Using the text on care home fees below, explain in one to three sentences why an outright transfer of property to one's children can leave a parent financially insecure.

_Document section_.
* * * * *

With the rising cost of care home fees, you would be right to be concerned about how to protect your estate. After all, you want to minimise the impact any care home fees will have on the inheritance you wish to pass to your children.
Currently, homeowners with assets of £23,250 have to fund their care themselves. This has caused distress for many elderly people and their families, who face having to sell their family home or empty their savings accounts to pay for their care.
Many financial planning measures have emerged which claim to help people to protect their estate from the cost of care home fees. However, you must be cautious about these measures. If the local authority sees your actions as a deliberate attempt to avoid care home fees, they can rule that you have deprived yourself of your assets and will still hold you liable for your care home fees.
Fortunately, there are some viable options for effectively safeguarding your estate without breaching your Local Authority Guidelines:
Tenants in Common
If you own your property with your partner, you will usually do so as joint tenants. This is a legal term which means that each partner equally owns the property. When you or your partner passes away, the deceased’s share in the property passes automatically to the surviving party.
A better alternative is to hold a property as tenants in common, whereby you and your partner owns a portion of the property. In this case, when one party dies, their share of the property passes under their will instead of automatically to their partner.
Now if your will leaves your share of the property to your children while specifically giving your partner the right to remain in the property, the local authority cannot take the full value of the property into consideration when evaluating your assets. This also protects your property being sold to fund care home fees.
You may choose to gift your assets to your children to protect their inheritance.
However, this decision should be made with caution. Transferring your property to your children outright can leave you financially insecure, even if your children don’t intend it. If your children have creditors, they can make a claim on your property. Or if one of your children gets divorced, your property could be transferred to their ex-spouse during the divorce settlement.
An alternative to gifting away your assets is to set up a trust in favour of your children. So, what is a trust?

* * * * *

_Material supplied_.
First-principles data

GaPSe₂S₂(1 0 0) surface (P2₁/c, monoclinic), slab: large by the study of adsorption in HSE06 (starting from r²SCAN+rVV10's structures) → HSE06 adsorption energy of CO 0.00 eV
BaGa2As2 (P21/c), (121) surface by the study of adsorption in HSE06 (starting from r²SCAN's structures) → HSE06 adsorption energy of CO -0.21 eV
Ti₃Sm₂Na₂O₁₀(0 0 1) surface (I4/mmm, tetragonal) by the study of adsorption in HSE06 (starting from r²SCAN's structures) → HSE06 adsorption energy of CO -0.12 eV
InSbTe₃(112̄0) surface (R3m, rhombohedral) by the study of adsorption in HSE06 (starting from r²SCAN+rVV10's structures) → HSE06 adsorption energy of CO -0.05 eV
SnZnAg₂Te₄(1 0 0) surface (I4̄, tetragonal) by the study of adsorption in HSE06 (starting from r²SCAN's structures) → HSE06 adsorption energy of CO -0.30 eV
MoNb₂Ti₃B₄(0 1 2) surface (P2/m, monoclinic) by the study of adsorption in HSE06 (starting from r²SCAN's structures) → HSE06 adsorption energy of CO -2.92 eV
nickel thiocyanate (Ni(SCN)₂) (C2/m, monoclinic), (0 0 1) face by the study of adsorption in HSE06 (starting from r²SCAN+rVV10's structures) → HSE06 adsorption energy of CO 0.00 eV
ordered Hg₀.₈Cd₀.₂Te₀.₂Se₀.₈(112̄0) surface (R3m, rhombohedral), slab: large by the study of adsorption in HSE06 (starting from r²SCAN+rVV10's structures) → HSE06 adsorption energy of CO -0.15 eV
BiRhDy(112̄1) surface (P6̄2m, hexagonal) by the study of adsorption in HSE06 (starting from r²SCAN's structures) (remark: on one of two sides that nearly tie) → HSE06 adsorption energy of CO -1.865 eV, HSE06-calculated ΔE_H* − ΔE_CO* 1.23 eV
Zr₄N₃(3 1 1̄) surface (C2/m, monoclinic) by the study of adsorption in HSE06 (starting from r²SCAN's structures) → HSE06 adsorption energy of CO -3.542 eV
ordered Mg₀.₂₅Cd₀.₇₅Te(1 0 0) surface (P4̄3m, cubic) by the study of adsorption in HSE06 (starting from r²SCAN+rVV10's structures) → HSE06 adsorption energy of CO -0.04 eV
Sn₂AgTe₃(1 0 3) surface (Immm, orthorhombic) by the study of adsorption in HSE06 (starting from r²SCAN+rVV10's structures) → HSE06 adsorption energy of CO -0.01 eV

* * * * *

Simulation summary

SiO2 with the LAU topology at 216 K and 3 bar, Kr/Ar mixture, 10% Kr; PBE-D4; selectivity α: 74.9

* * * * *

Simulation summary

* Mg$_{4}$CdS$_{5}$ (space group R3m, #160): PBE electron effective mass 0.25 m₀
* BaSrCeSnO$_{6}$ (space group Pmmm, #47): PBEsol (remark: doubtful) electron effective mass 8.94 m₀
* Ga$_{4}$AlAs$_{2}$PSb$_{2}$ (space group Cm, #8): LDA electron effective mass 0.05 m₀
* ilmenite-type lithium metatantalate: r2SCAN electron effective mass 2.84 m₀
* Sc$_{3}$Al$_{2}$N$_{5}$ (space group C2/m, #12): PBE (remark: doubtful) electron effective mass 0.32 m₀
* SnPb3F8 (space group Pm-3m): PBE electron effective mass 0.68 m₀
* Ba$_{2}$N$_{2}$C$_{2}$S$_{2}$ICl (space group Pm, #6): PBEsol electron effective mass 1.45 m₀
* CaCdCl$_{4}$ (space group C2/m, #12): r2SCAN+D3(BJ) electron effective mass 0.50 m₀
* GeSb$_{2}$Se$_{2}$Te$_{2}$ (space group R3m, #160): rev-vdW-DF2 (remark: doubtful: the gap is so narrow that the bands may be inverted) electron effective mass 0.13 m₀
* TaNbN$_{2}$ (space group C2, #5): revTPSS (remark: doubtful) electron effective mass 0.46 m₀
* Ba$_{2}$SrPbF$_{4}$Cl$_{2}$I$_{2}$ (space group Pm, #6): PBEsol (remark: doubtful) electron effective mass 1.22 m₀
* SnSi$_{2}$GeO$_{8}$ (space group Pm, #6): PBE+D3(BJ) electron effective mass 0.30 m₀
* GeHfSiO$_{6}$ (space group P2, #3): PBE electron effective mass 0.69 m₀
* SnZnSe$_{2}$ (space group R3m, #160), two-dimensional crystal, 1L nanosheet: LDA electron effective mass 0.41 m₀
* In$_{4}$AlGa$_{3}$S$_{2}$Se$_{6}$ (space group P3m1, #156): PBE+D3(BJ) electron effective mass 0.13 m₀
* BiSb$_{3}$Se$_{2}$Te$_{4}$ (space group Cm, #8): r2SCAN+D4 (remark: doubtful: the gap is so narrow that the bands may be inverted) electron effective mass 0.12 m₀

* * * * *

_Written reply_. The transfer exposes the property to claims from any creditors the children have. If one of the children divorces, the property could also pass to that child's ex-spouse in the divorce settlement.